'Chuddies' has been the latest addition to the Oxford English Dictionary. The dictionary over the last few years has been incorporating several 'Indian-English' words into it, but this one stands out for a special reason: its inception is from a British-Asian comedy show.
Goodness Gracious Me is a show that aired in the mid-1990s on BBC and starred Sanjeev Bhaskar, Meera Syal, Kulvinder Ghir in the lead roles. The show explored the integration of Indian and British cultures through a series of satires, musicals, and skits. In 1997, it won the Gold Award for Comedy - radio's equivalent of a Bafta.
The show was immensely popular during its run for its “ability to jump the cultural chasm without trading in stereotypes.” Even after its TV-run, it still remains somewhat popular for 'catchphrases.'
"I can make it at home for nothing" is one of the more popular ones, which you've probably heard in passing - but did you know it originated from this show? It actually comes from a customer dealing with aubergines, or brinjals, as we call it in Indian-English.
Similarly, another phrase, "kiss my chuddies" is also popular from the same show.
The "Kiss my chuddies" phrase was popularized by the 'teenagers' on the show who used it as a response phrase to a statement. The phrase is also an example of the language an Indian community living in the UK might speak on an everyday basis, an intersection of black and brown, mostly Punjabi lingo.
An example of this phrase used in this show is below.

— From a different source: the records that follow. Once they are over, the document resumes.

Crystal; Symmetry; System; Functional; Remark; Result; lab value
Al4TeSeS2; P3m1; -; SevenNet-0+D3(BJ) (machine-learned potential); -; "shear modulus (Hill average) 11.89 GPa; Young's modulus (Hill average) 30.89 GPa; elastic constant C11 51.34 GPa; elastic constant C12 16.42 GPa; elastic constant C13 12.50 GPa; elastic constant C33 45.52 GPa"; -
Ce2HfO6; P-3m1; -; MS2; -; calculated smallest direct gap 1.903 eV; -
HfNbO4; Pc, No. 7; -; PBEsol; -; "density 8.729 g/cm³; mean distance to the nearest neighbour 2.054 Å; lattice constant a 4.961 Å; lattice constant b 5.145 Å; lattice constant c 5.000 Å; β of the conventional cell 90.68 °"; -
PbCdF4; P4/mmm; -; PET-MAD-S 1.6 (machine-learned potential); -; formation energy -2.5 eV/atom; -
SnSi2O6; C222; -; GLLB-SC; -; mean electron effective mass 0.70 m_e; -
InGa5P6; P3m1, No. 156; -; vdW-DF; -; mean electron effective mass 0.07 m_e; -
rock salt barium monoxide; -; at 4 GPa; GW (G0W0 from PBE); -; calculated smallest direct gap 3.118 eV; BaO (NaCl type, Fm-3m) at ambient pressure: smallest direct gap 3.98 eV (single crystal, 2 K, direct gap at X point)
Cr5P4I4; P3m1, No. 156; -; SevenNet-l3i5 (machine-learned potential); -; volume 24 Å³/atom; -
SbTaC2; R3m, No. 160; -; PBE+D3(BJ); -; formation energy 0.6 eV/atom; -
PdCd7; Pmm2, No. 25; -; PBEsol; -; "density 9.610 g/cm³; mean distance to the nearest neighbour 2.913 Å; lattice constant a 3.086 Å; lattice constant b 4.692 Å; lattice constant c 10.66 Å; mean distance from the Cd site to its 12 nearest neighbours 3.028 Å"; -
La2Pd2ZnSn; Pc, No. 7; -; RPBE; -; density of states within about 0.4 eV of the Fermi level 0.689 states/eV per atom; -
HfCoNiSi2; I-4m2, No. 119; (001) plane strained biaxially by +2.4%; PET-OMat-S (machine-learned potential); -; volume 14 Å³/atom; -
Mg6GaSb; Pmm2, No. 25; -; LDA; -; density of states within about 0.2 eV of the Fermi level 0.411 states/eV per atom; -
CoIn3; P63/mmc, No. 194; -; PBEsol; doubtful; density of states within about 0.2 eV of the Fermi level 0.759 states/eV per atom; -
AlB5N6; Cm; -1.2% biaxial strain in the (100) plane; LDA; -; "lattice constant a 13.87 Å; lattice constant b 2.583 Å; lattice constant c 4.249 Å; density 3.600 g/cm³; mean distance to the nearest neighbour 1.558 Å; shortest distance from N to its first shell of neighbours 1.484 Å"; -
Li2AuGa; F-43m, No. 216; -; PBEsol; -; "density of states within about 0.2 eV of the Fermi level 0.292 states/eV per atom; mean Fermi velocity 10.41 10⁵ m/s; shear modulus (Hill average) 31.97 GPa; Young's modulus (Hill average) 83.23 GPa; elastic constant C11 86.20 GPa; elastic constant C12 61.84 GPa"; -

So we know where 'chuddies' came from. But why has it been added now?
The March update to the dictionary includes 650 new words, phrases, and senses.
“This quarter’s update includes some new entries and senses which we’ve drafted in response to our recent appeals: the #wordswhereyouare request for regional vocabulary, and the #hobbywords appeal for words associated with particular pastimes”, Jonathan Dent, senior assistant editor at OED, said.
The reason 'chuddies' qualifies as regional vocabulary, is because it is one of the clearest examples of 'Queen's Hinglish,' or the mixture of English and Hindi that immigrants from South-East Asia in the UK speak. While a complete sentence in Punjabi or in Hindi would be lost on others, a simple interchange of one of the words(here: underpants) to a native one(chaddi or chuddie) still manages to be comprehended.
While the Oxford Dictionary defines it just fine, any Indian will tell you that the 'origin' story of it is highly doubtful. Churidars are far different from chuddies.
To the 'origin' listed on the official definition, we'd just like to say, Goodness Gracious Me.